**Problem to solve**
Read the thread on the root function and answer these questions.
(a) Which book does the reply signed "ato" suggest looking at?
(b) Which solver is applied in each registered interval?
(c) For what kind of intervals is the method that splits the interval into small pieces said to be unsuitable?

Re: Root function

Re: Root function

[M Atakan Gurkan]

help-gsl seems to have problems, so I am (re)sending this to gsl-discuss.

ato

Date: Wed, 3 Dec 2003 11:13:04 -0600
From: M Atakan Gurkan <ato@northwestern.edu>
To: "lauradiara@libero.it" <lauradiara@libero.it>
Cc: GSL Help <help-gsl@gnu.org>
Subject: Re: Root function
User-Agent: Mutt/1.2.5.1i
In-Reply-To: <HPBPEL$632688B6CD5BDB7346FF8AD27B1CD0FB@libero.it>; from lauradiara@libero.it on Wed, Dec 03, 2003 at 03:25:33PM +0100

On Wed, Dec 03, 2003 at 03:25:33PM +0100, lauradiara@libero.it wrote:
> Hi,
> 
> I'd like to write a function which finds all the roots of a funcion y=f(x)
> provided by the user.
> 
> I have read the chapter one dimensional root finding: I have some questions.
> 
> The concept expressed is that you use root bracketing or root polishing: with
> the first you have to provide an initial intervalwitha root inside, while with
> the second you have to provide a guess root.
> 
> The first question is: both metods find only a root: if the function has more
> roots what happen?
> 
> The second question is that the initial condition (guess or interval with a
> root) is not simple, it's difficult to provide a good value.
> 
> All the examples are quite simple with a function provided athe start and not
> inserted by the user: so the guess or the interval is simple. But in the real
> applications, what can you do?
> 
> I think there is a solution, otherwise the functions in gsl_roots,h are not
> usable in real situations.
> 
> 
> Can you give me some advice?
Hi,
In real life applications you start with plotting your function and guess 
the roots, at least for a given interval. If you have a family of functions
then you try to parametrize the roots. This latter can be very hard. I 
recently spent a week on a parametrization problem.
There is no single method that will work for all functions. "Numerical
Methods That Work" is nice book on numerical techniques with a special emphasis
on what you should expect and how you can select a method based on the
problems at hand. I suggest you take a look at it.

Good luck,

ato

Re: Root function

[lauradiara]

Ok,

I have understood the problem: this morning I have solved my problem in this way.

The user has to insert an interval (and the function): I split my interval in
small pieces and valuate the value of the function, with libmatheval, in each
piece (only the extreme points of each sub interval).
I register the intervals (and then the points) in which user function changes
sign: at the end I apply the brent solver in each interval registered (infact I
know that if the interval is [a,b], sign(f(a)) is different from sign(f(b))).

This method is more accurate more pieces is diveded user interval.

This method is not suitable for infinite intervals, but for my case I think it
is ok.


What do you think?

Cheers

--Laura


---------- Initial Header -----------

From      : "Karsten Howes" karsten@videotron.ca
To          : "lauradiara@libero.it" lauradiara@libero.it
Cc          :
Date      : Wed, 03 Dec 2003 14:36:16 -0500
Subject : Re: Root function

> Laura,
>
> There is not much you can do in general.  Any root finder, no matter how
> clever, can be stumped by some choice of function.  Its not a problem
> with gsl.  It's just an issue of how general the set of functions
> specified by the user can be.  (Just try finding the roots of f(a) == 0
> , f(x) == 1 for x!=a).  Even smooth (analytical) functions can cause 
> arbitrarily difficult problems especially in the vicinity of an
> essential singularity.  Your problem is only well posed in the context 
> some particular restricted set of functions.

**Data provided**
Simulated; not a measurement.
{"formula": "Zn2GeS4", "space_group": "I-42m", "property": "electric field gradients and quadrupole couplings", "method": {"name": "r²SCAN", "program": "dft", "known_error": "In our tests on 74 crystals, 83 quadrupole couplings of various elements lay typically 10% from the measured ones, and within 25% four times in five, though small ones can be far off."}, "notes": ["The gradients are for atoms at rest. Vzz is the tensor's principal value of largest size. A coupling is the size of eQVzz/h, for the isotope's tabulated quadrupole moment Q (Stone, IAEA, INDC(NDS)-0833, 2021).", "The remaining notes are on the crystal's structure and ground state.", "The gap in r²SCAN is typically 20 to 30% too narrow, by our tests."], "values": {"sites": {"Zn": {"Vzz_1e21_V_per_m2": 0.66, "asymmetry": 0.0, "Vzz_axis": "along c", "isotope": "67Zn", "quadrupole_coupling_size_MHz": 1.96, "highest_NQR_line_MHz": 0.587}, "Ge": {"Vzz_1e21_V_per_m2": 0.17, "asymmetry": 0.0, "isotope": "73Ge", "quadrupole_coupling_size_MHz": 0.805, "highest_NQR_line_MHz": 0.134}, "S": {"Vzz_1e21_V_per_m2": 12.7, "asymmetry": 0.79, "isotope": "33S", "quadrupole_coupling_size_MHz": 21.3, "highest_NQR_line_MHz": 11.7}}}, "structure": {"cell": {"a": 5.456, "c": 9.988}, "sites": [["Zn", "4d", 0, 0.5, 0.25], ["Ge", "2a", 0, 0, 0], ["S", "8i", 0.2445, 0.2445, 0.1179]], "relaxed_in": "r²SCAN", "starting_structure": "a calculated one from the Materials Project"}, "ground_state": {"method": "r²SCAN", "program": "dft", "energy_above_hull_meV_per_atom": 7, "magnetic_order": "none"}, "run_times": {"this_property": ["r²SCAN single point with electric field gradients (7 atoms, 245 k-points): 8 s on 4 vCPUs (AMD EPYC)."]}}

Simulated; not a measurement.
{"formula": "Li2Se", "space_group": "Fm-3m", "property": "relaxed structure and ground state", "method": {"name": "r²SCAN+D4", "program": "dft", "in_general": "The crystal is relaxed with density functional theory in a plane-wave PAW code, using r²SCAN+D4, with spin. That is r²SCAN, a meta-GGA functional, with the D4 correction for dispersion forces. DFT starts from a learned potential's guess (PET-MAD or PET-OMat) where that lies near the starting structure, and from the starting structure too where the guess goes far. A few collinear magnetic orders are tried wherever a moment survives, and the relaxation keeps the starting symmetry unless such an order lowers it. All this is at 0 K, for perfectly ordered crystals, without zero-point energy, spin–orbit coupling or a Hubbard U. D4 adds an attraction between pairs of atoms, whose strength goes by their elements, their numbers of neighbours and their estimated charges, and a term for triples. For many elements the pairs' strength can change abruptly with the number of neighbours, which put steps of up to 40 meV per atom in the energies of their measured crystals as we scaled the cells. Such steps turned up with Be, Na, Mg, K, Ca, Cr, Mn, Fe, Co, Ni, Rb, Sr, Tc, Ru, Pd, In, Sn, Cs, Ba, Eu, Re, Os, Tl and Pb, though seldom with some of them. Smaller ones, of up to about 7 meV per atom, also turned up with some of the other elements, most often Mo and W."}, "structure": {"cell": {"a": 5.964}, "sites": [["Li", "8c", 0.25, 0.25, 0.25], ["Se", "4a", 0, 0, 0]], "relaxed_in": "r²SCAN+D4", "starting_structure": "a measured one from the Crystallography Open Database", "before_relaxation": {"space_group": "Fm-3m", "cell": {"a": 6.005}, "sites": [["Li", "8c", 0.25, 0.25, 0.25], ["Se", "4a", 0, 0, 0]]}}, "values": {"volume_Å3_per_atom": 17.68, "density_g_per_cm3": 2.91, "formation_energy_eV_per_atom": -1.427, "band_gap_eV": 3.47, "least_direct_gap_eV": 4.15, "magnetic_order": "none"}, "measured": ["Measured at an unlisted temperature: a = 6.005 Å (Zintl et al., Zeitschrift für Elektrochemie und angewandte physikalische Chemie 40, 588, 1934; COD 1011373). Cells that old were often given in kX units, and so may be 0.2% too short. The relaxed volume is 2.0% smaller."], "notes_on_the_results": {"notes": ["Relaxed Li₂Se: space group Fm-3m, 3 atoms in the primitive cell, 17.68 Å³ per atom, 2.91 g/cm³", "Neighbours: Li has 4 Se at 2.58 Å [LiSe₄ tetrahedron]. Se has 8 Li at 2.58 Å [SeLi₈ cube]. The shortest Li–Li distance is 2.98 Å.", "Formation energy: −1.427 eV per atom, from bcc Li (space group Im-3m) and trigonal Se (space group P3_121).", "Magnetism: no moments survive from a start with parallel spins.", "Band gap (r²SCAN+D4): 3.47 eV, indirect, from Γ to X. The least direct gap is 4.15 eV, at Γ."]}, "run_times": {"this_calculation": ["r²SCAN+D4 single point, 2 runs (3 atoms): 4 s (9×9×9 k-mesh) and 5 s (6×6×6 k-mesh, spin-polarised) on 4 vCPUs (Intel Xeon).", "r²SCAN+D4 relaxation (3 atoms, 6×6×6 k-mesh, 4 steps): 5 s on 4 vCPUs (Intel Xeon).", "r²SCAN+D4 single point with band energies, 2 runs (3 atoms, 6×6×6 k-mesh): 3 s (bands at 6 k-points) and 4 s (bands at 46 k-points) on 4 vCPUs (Intel Xeon).", "Together these used 84 vCPU-seconds."]}}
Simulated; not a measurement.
{"formula": "Sc2ZnSn", "space_group": "P4/mmm", "property": "Mössbauer parameters", "of": {"nucleus": "119Sn"}, "method": {"name": "r²SCAN", "program": "dft", "known_error": "In our tests its isomer shifts missed 27 measured ones by 0.12 mm/s on average, and its splittings were typically a quarter off, and too large for tin(II)."}, "notes": ["The parameters are for atoms at rest. Velocities are for the γ ray of 23.87 keV. The splitting has the sign of eQVzz, for the excited level's tabulated quadrupole moment Q of −132 mb (Stone, IAEA, INDC(NDS)-0833, 2021).", "The hyperfine field rests on the calculated magnetic order, leaves out its orbital and dipolar parts, and isn't given as a value. At Sb in Pd₂MnSb it was 15% too large (Phys. Rev. C 13, OSTI 7362589).", "The isomer shift is against CaSnO₃ or SnO₂, from the density at the nucleus by a straight line that is fitted to the measured shifts of 27 sites. How well it ranks similar crystals hasn't been tested.", "Spin–orbit coupling is left out, which can move the gradients at and beside Sn. In our tests it moved some heavy elements' by next to nothing, and Bi's in Bi₂Se₃ by over half.", "The gradients are those of the magnetic state, whose order, uneven filling of the orbitals or slight distortion can give a site a gradient or an asymmetry that the structure's symmetry forbids.", "The remaining notes are on the crystal's structure and ground state.", "r²SCAN can give a metal moments that are too large, or that the real one lacks, and can choose the wrong order."], "caution": "The crystal's structure or ground state is in some doubt; see the notes after the results.", "structure": {"cell": {"a": 4.434, "c": 4.152}, "sites": [["Sc", "2e", 0, 0.5, 0.5], ["Zn", "1a", 0, 0, 0], ["Sn", "1c", 0.5, 0.5, 0]], "relaxed_in": "r²SCAN", "starting_structure": "a calculated one from the Alexandria database"}, "values": {"sites": {"Sn": {"isomer_shift_mm_per_s": 1.76, "quadrupole_splitting_mm_per_s": 1.11, "Vzz_1e21_V_per_m2": -13.4, "asymmetry": 0, "Vzz_axis": "along c", "contact_hyperfine_field_T": null}}}, "ground_state": {"method": "r²SCAN", "program": "dft", "energy_above_hull_meV_per_atom": 99, "magnetic_order": "antiferromagnetic", "kind_of_order_is_decided_in_this_method": false}, "notes_on_the_results": {"notes": ["At Sn the calculation gives a contact hyperfine field of zero.", "By Löwdin's projections, Sn's valence shell holds 1.46 s and 3.58 p electrons, of which the p orbital along the axis of Vzz holds 1.21 electrons, and the two across it 1.18 each on average. These counts move charge from anions to cations, so they compare only between sites with like neighbours, and to about 0.03 electron. In our tests an imbalance of under 0.2 electron followed the gradient poorly. In a few test crystals an s electron was worth about +3.6 mm/s of shift, and a p electron −0.4.", "The remaining notes are on the crystal's structure and ground state.", "The magnetic order is undecided, since the lowest states are too close to rank with confidence."]}, "run_times": {"this_property": ["r²SCAN single point with electric field gradients, 2 runs (8 atoms, spin-polarised): 25 s (1,152 k-points) and 40 s (2,366 k-points) on 16 vCPUs (Intel Xeon).", "r²SCAN single point (8 atoms, 1,280 k-points, spin-polarised): 38 s on 16 vCPUs (Intel Xeon).", "Together these used 27 vCPU-minutes."]}}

**Expected answer**
(a) "Numerical Methods That Work"
(b) The brent solver
(c) Infinite intervals